» How to complete this task: Output the lines below exactly, please, from the first line until the line with "Mn5W (C2/m), spin-polarized, relaxed", counting both.

[Collected data]
──────
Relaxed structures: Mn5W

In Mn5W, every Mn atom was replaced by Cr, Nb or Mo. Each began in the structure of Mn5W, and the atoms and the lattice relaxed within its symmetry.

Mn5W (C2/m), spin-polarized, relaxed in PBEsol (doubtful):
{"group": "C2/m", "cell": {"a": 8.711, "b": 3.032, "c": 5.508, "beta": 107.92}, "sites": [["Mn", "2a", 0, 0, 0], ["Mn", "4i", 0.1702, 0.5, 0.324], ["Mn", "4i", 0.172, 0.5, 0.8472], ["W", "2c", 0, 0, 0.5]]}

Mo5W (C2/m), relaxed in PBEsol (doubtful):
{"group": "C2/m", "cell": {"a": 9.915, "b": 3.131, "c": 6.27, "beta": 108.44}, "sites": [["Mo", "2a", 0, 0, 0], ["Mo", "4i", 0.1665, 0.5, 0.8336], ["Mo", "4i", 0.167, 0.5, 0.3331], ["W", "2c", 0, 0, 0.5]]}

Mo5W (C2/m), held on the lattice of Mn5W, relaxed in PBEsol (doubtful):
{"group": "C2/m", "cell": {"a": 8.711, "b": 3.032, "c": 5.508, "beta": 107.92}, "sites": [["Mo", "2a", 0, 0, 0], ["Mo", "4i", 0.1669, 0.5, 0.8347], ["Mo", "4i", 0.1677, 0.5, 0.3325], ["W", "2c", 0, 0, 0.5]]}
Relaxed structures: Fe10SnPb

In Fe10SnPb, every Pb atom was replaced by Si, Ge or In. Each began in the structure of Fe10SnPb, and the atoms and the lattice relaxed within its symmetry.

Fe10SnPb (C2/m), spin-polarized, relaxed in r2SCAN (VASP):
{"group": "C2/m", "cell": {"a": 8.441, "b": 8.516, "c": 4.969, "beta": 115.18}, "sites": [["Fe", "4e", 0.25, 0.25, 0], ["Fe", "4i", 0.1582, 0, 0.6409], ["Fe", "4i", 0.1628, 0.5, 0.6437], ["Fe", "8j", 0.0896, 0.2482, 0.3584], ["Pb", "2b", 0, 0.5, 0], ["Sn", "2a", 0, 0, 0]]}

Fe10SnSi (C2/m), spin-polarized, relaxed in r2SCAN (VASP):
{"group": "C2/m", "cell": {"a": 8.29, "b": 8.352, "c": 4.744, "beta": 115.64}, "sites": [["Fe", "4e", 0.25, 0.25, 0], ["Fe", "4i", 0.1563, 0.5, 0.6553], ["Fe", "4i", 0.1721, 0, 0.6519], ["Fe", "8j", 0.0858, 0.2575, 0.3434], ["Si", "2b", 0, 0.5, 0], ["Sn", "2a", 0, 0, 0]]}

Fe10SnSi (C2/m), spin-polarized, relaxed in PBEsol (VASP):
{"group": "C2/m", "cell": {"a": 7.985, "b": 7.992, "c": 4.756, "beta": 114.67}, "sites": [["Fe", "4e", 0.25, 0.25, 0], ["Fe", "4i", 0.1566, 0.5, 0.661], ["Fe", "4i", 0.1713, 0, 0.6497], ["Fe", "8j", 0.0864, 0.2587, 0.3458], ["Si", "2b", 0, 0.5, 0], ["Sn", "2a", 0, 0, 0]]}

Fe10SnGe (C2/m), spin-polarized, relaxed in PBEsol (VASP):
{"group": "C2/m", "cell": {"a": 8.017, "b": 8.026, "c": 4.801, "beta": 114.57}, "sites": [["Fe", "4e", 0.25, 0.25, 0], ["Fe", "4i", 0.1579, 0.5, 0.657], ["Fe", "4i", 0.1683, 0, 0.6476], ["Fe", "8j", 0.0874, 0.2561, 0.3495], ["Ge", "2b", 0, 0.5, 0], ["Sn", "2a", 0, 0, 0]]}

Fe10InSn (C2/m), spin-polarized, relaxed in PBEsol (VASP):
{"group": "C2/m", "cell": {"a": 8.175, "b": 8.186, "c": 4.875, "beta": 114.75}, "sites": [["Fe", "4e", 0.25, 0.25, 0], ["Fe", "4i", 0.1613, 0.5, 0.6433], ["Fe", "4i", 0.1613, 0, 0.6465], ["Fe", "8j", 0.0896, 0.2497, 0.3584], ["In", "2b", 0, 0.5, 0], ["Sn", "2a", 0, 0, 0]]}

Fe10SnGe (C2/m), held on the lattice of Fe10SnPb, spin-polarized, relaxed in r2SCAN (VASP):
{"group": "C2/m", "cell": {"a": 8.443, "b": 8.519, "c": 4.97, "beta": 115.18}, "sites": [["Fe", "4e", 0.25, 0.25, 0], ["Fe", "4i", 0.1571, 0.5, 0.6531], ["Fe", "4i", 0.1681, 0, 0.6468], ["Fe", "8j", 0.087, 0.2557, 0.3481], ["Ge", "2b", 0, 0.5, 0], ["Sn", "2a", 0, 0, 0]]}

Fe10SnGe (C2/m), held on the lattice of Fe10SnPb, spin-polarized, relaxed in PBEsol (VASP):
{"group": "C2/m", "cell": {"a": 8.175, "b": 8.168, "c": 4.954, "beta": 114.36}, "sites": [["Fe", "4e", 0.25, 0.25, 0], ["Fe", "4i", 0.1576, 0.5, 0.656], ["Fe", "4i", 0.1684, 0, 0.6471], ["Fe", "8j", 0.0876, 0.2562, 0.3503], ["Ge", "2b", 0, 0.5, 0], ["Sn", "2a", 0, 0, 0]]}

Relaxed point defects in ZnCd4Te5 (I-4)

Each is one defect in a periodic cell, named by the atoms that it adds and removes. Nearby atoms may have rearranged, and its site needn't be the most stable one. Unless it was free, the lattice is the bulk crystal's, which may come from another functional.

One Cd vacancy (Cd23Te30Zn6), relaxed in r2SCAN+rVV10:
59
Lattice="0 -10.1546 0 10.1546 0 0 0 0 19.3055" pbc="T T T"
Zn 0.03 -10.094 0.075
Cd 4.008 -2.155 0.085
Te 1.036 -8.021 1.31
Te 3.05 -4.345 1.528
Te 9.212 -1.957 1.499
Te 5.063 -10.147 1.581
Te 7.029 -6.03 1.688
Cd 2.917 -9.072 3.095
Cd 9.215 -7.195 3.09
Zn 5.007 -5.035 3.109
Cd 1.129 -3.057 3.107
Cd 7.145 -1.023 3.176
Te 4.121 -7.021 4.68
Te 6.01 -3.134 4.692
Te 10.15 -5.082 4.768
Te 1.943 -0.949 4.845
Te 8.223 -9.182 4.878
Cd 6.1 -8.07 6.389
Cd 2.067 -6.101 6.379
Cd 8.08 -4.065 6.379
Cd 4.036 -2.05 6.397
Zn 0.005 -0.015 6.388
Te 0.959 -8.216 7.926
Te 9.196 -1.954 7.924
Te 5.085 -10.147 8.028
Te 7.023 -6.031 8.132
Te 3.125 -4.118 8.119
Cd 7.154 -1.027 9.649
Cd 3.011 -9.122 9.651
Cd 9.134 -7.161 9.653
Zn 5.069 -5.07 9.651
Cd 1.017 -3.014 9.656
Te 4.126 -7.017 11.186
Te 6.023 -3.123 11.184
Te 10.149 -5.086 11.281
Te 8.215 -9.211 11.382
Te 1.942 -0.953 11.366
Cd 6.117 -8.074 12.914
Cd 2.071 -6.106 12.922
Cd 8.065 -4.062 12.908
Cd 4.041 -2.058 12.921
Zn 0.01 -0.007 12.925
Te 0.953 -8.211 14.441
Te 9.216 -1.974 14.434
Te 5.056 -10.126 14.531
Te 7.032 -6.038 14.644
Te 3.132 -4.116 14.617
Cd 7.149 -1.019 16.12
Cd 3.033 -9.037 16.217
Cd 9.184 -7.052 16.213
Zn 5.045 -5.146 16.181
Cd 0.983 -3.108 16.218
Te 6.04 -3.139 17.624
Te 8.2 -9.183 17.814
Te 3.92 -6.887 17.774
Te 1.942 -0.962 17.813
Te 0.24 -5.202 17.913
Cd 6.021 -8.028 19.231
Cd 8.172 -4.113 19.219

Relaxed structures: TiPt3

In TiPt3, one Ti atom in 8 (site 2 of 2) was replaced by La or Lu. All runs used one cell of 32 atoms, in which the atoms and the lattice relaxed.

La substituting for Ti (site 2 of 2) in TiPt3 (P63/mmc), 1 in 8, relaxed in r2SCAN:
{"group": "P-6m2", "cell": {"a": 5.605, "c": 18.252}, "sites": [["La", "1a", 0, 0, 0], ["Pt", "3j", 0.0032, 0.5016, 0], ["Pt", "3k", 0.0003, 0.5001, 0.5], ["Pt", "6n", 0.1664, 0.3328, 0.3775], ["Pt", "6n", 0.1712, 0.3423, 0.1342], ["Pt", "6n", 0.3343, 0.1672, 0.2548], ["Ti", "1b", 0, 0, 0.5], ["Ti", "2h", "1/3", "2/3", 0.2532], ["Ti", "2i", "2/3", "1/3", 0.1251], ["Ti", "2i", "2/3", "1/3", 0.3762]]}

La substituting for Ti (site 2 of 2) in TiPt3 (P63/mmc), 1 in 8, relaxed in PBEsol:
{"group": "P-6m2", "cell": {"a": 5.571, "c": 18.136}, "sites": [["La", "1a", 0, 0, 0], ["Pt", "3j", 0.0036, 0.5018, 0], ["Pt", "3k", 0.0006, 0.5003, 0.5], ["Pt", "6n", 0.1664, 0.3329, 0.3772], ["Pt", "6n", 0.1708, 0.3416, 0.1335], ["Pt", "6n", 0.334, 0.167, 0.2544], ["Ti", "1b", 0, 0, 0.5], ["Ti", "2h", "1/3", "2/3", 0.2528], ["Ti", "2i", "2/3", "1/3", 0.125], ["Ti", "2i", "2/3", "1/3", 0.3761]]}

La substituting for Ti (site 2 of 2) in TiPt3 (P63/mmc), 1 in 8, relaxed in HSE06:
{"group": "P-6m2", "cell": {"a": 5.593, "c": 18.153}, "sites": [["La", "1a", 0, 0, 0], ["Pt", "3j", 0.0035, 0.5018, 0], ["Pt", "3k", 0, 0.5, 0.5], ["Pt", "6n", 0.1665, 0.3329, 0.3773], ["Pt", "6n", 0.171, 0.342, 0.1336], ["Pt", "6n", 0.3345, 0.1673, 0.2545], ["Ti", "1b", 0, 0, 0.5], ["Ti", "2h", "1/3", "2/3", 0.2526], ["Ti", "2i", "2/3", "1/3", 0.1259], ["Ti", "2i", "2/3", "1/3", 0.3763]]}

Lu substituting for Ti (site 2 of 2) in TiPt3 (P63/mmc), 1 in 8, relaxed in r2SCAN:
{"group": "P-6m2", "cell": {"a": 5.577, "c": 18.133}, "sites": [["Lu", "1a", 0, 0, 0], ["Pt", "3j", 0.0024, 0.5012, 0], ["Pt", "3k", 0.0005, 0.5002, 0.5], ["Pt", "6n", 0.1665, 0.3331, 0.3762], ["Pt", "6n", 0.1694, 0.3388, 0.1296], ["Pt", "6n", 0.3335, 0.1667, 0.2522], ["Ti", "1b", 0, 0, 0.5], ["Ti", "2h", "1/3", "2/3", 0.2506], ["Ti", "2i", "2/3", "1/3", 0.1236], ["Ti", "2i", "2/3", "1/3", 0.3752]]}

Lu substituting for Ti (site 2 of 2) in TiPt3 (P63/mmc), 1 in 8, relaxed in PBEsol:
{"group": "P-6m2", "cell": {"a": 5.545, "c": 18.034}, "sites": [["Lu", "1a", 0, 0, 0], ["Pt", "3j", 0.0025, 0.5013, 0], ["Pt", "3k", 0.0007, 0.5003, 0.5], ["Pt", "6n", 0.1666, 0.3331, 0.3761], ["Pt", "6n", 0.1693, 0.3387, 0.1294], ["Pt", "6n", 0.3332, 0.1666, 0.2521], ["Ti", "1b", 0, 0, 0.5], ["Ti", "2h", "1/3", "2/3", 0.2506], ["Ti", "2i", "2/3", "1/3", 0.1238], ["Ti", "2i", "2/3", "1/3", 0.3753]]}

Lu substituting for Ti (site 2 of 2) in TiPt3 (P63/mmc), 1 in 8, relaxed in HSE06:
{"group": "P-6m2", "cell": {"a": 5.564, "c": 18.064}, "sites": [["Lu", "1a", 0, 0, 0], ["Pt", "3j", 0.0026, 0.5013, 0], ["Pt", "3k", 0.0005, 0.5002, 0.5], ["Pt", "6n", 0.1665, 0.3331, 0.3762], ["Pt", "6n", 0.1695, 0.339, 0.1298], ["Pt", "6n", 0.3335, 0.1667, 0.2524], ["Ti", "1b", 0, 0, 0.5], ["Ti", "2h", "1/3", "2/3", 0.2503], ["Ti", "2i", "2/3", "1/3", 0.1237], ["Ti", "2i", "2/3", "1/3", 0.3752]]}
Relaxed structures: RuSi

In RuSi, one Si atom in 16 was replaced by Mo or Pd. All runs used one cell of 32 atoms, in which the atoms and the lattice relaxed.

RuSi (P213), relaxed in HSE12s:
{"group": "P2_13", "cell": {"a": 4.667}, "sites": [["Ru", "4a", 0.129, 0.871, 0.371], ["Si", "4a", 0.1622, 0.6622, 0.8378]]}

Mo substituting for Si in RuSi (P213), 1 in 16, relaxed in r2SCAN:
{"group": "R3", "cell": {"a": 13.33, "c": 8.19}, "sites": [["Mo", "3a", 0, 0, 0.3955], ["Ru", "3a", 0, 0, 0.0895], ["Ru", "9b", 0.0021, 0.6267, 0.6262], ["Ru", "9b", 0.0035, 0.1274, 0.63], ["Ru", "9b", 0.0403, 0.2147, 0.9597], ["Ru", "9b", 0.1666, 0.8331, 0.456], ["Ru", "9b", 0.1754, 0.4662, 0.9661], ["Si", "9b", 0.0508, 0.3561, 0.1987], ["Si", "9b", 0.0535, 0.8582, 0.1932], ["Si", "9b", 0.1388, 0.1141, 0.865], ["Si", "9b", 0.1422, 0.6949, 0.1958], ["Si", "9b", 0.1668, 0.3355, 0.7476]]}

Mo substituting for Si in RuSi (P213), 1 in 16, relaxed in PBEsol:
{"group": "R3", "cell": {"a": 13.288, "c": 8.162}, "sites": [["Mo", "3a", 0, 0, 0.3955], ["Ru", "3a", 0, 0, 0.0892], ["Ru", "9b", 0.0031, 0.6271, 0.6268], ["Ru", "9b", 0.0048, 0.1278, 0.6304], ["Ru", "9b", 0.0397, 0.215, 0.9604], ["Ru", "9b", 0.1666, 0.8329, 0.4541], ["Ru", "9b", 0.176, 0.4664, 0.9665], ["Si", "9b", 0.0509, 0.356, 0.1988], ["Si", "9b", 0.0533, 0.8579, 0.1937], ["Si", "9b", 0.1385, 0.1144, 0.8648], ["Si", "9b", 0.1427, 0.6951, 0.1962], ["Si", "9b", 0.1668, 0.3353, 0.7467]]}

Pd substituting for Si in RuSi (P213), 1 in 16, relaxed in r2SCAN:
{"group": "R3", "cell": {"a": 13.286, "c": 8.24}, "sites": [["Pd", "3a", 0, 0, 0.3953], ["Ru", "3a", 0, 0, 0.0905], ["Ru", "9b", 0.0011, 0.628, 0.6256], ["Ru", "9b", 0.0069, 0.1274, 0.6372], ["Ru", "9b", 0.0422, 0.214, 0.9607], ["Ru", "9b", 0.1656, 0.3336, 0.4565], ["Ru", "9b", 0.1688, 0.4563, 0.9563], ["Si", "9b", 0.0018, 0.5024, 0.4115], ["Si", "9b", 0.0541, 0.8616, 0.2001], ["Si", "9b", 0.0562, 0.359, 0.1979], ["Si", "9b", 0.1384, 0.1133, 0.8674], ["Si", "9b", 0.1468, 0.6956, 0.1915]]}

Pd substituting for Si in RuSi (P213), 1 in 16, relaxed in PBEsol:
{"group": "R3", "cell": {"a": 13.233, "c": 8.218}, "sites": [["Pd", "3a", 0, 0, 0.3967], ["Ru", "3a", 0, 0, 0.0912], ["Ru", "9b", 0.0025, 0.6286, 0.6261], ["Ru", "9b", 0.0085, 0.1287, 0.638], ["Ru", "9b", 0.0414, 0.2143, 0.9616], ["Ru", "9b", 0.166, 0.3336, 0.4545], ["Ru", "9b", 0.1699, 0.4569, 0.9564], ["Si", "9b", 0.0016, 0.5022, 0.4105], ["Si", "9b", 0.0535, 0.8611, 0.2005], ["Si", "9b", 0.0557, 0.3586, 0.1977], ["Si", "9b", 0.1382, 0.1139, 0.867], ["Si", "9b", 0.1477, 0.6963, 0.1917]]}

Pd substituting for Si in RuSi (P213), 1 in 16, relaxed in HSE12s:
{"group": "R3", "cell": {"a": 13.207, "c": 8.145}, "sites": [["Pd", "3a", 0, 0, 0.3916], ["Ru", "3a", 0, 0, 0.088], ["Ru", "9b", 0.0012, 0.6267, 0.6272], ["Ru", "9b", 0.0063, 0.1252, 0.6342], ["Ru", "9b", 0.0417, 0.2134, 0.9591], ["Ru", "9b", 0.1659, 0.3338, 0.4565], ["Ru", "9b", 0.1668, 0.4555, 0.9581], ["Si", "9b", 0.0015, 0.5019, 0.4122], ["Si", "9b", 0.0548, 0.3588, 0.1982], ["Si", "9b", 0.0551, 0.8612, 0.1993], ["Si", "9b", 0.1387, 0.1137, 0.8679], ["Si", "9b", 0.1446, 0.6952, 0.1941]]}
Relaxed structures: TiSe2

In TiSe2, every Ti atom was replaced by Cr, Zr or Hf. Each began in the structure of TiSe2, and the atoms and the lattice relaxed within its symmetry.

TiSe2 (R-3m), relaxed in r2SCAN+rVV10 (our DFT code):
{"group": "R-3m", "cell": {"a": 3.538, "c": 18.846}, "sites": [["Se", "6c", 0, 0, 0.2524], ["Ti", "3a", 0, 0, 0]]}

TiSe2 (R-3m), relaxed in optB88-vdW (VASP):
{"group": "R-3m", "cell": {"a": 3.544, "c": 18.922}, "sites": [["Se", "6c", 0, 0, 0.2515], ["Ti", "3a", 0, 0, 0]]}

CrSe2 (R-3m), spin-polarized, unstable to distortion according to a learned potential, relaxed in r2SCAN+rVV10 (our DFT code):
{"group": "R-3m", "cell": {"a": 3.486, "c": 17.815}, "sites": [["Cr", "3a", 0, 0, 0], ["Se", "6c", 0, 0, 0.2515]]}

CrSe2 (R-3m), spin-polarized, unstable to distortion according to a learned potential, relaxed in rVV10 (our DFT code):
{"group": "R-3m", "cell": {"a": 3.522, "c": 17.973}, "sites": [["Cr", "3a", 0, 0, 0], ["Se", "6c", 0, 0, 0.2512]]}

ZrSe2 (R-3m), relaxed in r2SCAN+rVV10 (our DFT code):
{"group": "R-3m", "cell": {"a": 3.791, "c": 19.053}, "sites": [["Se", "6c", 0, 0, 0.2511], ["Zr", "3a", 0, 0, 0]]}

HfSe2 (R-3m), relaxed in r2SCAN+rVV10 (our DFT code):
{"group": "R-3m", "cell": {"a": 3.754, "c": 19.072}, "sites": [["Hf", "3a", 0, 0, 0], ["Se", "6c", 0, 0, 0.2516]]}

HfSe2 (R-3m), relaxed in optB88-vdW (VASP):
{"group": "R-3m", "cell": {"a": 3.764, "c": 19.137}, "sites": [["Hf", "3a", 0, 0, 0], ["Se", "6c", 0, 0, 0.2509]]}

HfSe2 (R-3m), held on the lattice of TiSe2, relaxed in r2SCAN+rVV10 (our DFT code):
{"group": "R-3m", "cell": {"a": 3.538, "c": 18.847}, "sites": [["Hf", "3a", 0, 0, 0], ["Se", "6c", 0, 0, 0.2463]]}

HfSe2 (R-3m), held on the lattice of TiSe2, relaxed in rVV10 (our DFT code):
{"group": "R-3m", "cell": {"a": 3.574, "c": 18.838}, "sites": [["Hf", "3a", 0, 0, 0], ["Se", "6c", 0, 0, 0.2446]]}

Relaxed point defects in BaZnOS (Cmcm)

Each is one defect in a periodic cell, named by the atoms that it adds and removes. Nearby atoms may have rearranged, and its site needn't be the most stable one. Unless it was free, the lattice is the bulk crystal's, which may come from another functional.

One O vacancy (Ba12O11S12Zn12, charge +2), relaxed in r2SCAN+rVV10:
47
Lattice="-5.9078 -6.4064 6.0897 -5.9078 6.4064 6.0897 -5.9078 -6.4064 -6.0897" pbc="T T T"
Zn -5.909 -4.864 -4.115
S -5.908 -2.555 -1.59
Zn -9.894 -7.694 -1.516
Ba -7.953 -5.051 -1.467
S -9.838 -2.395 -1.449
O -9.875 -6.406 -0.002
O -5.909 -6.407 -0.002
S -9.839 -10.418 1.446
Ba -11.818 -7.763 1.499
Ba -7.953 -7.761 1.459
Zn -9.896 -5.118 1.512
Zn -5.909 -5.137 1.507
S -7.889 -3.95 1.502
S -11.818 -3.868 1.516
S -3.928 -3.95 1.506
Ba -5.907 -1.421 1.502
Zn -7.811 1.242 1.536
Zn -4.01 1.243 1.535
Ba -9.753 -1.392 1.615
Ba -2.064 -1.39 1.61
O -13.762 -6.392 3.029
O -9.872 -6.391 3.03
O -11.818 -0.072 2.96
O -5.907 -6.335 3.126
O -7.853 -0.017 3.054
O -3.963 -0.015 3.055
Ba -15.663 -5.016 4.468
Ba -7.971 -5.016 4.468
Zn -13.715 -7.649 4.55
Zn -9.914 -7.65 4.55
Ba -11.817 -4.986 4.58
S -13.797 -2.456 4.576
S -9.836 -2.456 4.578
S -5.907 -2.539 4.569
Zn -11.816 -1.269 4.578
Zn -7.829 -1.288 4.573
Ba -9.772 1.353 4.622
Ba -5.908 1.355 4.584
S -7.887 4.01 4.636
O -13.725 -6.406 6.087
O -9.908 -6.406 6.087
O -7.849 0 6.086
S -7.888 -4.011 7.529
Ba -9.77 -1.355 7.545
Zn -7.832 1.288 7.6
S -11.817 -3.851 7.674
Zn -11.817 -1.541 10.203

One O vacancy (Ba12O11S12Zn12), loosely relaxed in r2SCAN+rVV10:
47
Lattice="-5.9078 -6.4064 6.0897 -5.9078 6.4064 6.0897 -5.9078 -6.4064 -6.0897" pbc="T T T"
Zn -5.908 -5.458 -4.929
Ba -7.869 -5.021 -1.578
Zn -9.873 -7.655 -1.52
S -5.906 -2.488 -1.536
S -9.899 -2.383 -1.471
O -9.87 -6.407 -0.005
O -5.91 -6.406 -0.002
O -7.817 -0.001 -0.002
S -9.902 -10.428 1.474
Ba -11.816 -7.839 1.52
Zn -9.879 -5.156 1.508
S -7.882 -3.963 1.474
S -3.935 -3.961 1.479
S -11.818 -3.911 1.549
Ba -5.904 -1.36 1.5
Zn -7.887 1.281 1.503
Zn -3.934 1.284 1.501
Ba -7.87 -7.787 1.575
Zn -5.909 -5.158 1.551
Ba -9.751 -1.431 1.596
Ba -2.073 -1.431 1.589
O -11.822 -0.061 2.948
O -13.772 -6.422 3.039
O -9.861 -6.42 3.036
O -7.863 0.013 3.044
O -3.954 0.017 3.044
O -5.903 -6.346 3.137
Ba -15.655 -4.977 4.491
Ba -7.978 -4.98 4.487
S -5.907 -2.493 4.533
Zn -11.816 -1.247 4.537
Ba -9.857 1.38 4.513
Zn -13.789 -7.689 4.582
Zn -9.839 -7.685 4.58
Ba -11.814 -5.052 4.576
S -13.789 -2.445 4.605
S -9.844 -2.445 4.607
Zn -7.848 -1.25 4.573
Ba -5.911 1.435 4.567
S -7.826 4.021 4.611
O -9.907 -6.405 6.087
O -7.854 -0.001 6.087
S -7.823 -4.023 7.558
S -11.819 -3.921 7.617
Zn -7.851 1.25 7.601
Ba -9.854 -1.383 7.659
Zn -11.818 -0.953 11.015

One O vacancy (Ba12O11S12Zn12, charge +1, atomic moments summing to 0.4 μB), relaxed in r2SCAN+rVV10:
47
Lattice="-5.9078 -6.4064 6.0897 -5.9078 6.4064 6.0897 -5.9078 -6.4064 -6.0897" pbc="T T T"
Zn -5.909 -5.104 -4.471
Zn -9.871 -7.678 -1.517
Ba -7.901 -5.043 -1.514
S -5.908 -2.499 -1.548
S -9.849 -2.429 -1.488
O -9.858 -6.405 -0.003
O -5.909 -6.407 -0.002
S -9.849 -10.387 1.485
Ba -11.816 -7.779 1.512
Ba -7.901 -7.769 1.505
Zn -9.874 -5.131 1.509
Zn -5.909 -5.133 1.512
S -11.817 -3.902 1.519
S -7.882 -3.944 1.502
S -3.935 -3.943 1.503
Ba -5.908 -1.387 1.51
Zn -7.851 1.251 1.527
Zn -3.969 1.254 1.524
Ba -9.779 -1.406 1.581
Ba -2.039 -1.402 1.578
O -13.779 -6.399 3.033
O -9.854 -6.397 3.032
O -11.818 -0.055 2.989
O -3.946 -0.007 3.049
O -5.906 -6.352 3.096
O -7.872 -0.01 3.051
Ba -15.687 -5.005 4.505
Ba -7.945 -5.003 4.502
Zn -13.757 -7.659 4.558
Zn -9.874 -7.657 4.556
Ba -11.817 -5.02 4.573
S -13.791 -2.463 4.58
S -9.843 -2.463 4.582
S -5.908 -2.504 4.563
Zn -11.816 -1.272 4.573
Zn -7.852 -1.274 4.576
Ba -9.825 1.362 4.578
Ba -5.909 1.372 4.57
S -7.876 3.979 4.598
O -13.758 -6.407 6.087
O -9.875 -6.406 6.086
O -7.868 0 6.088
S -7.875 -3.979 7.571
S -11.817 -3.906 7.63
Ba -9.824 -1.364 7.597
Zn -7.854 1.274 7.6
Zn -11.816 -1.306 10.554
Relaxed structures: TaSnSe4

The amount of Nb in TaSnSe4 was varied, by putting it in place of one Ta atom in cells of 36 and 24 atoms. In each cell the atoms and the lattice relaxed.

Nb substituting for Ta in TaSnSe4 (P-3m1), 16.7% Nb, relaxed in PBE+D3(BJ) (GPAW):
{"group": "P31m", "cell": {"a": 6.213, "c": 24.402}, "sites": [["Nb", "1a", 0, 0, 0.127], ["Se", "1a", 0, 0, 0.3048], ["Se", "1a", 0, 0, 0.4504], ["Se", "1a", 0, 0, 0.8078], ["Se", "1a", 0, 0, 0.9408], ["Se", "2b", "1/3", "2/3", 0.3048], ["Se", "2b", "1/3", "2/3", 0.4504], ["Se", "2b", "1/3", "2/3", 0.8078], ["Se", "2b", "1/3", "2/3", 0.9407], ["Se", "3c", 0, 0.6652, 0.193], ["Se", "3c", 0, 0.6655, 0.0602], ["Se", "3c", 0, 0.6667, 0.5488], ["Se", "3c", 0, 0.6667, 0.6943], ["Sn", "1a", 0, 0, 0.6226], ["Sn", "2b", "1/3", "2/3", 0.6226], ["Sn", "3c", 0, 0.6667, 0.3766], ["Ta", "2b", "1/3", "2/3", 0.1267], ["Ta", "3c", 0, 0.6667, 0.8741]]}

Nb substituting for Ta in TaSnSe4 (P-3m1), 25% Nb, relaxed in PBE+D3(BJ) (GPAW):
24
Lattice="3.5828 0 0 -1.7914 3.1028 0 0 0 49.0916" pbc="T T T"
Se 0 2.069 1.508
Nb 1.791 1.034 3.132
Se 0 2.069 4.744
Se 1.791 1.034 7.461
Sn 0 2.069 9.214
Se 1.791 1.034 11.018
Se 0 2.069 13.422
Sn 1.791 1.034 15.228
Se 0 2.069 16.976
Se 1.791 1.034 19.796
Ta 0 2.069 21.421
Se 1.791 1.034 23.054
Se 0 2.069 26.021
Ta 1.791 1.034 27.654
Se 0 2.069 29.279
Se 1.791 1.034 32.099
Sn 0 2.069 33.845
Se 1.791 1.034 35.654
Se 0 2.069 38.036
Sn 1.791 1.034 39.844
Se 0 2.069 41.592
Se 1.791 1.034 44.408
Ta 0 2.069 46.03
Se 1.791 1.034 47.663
──────
» Answer to this task:
Relaxed structures: Mn5W

In Mn5W, every Mn atom was replaced by Cr, Nb or Mo. Each began in the structure of Mn5W, and the atoms and the lattice relaxed within its symmetry.

Mn5W (C2/m), spin-polarized, relaxed in PBEsol (doubtful):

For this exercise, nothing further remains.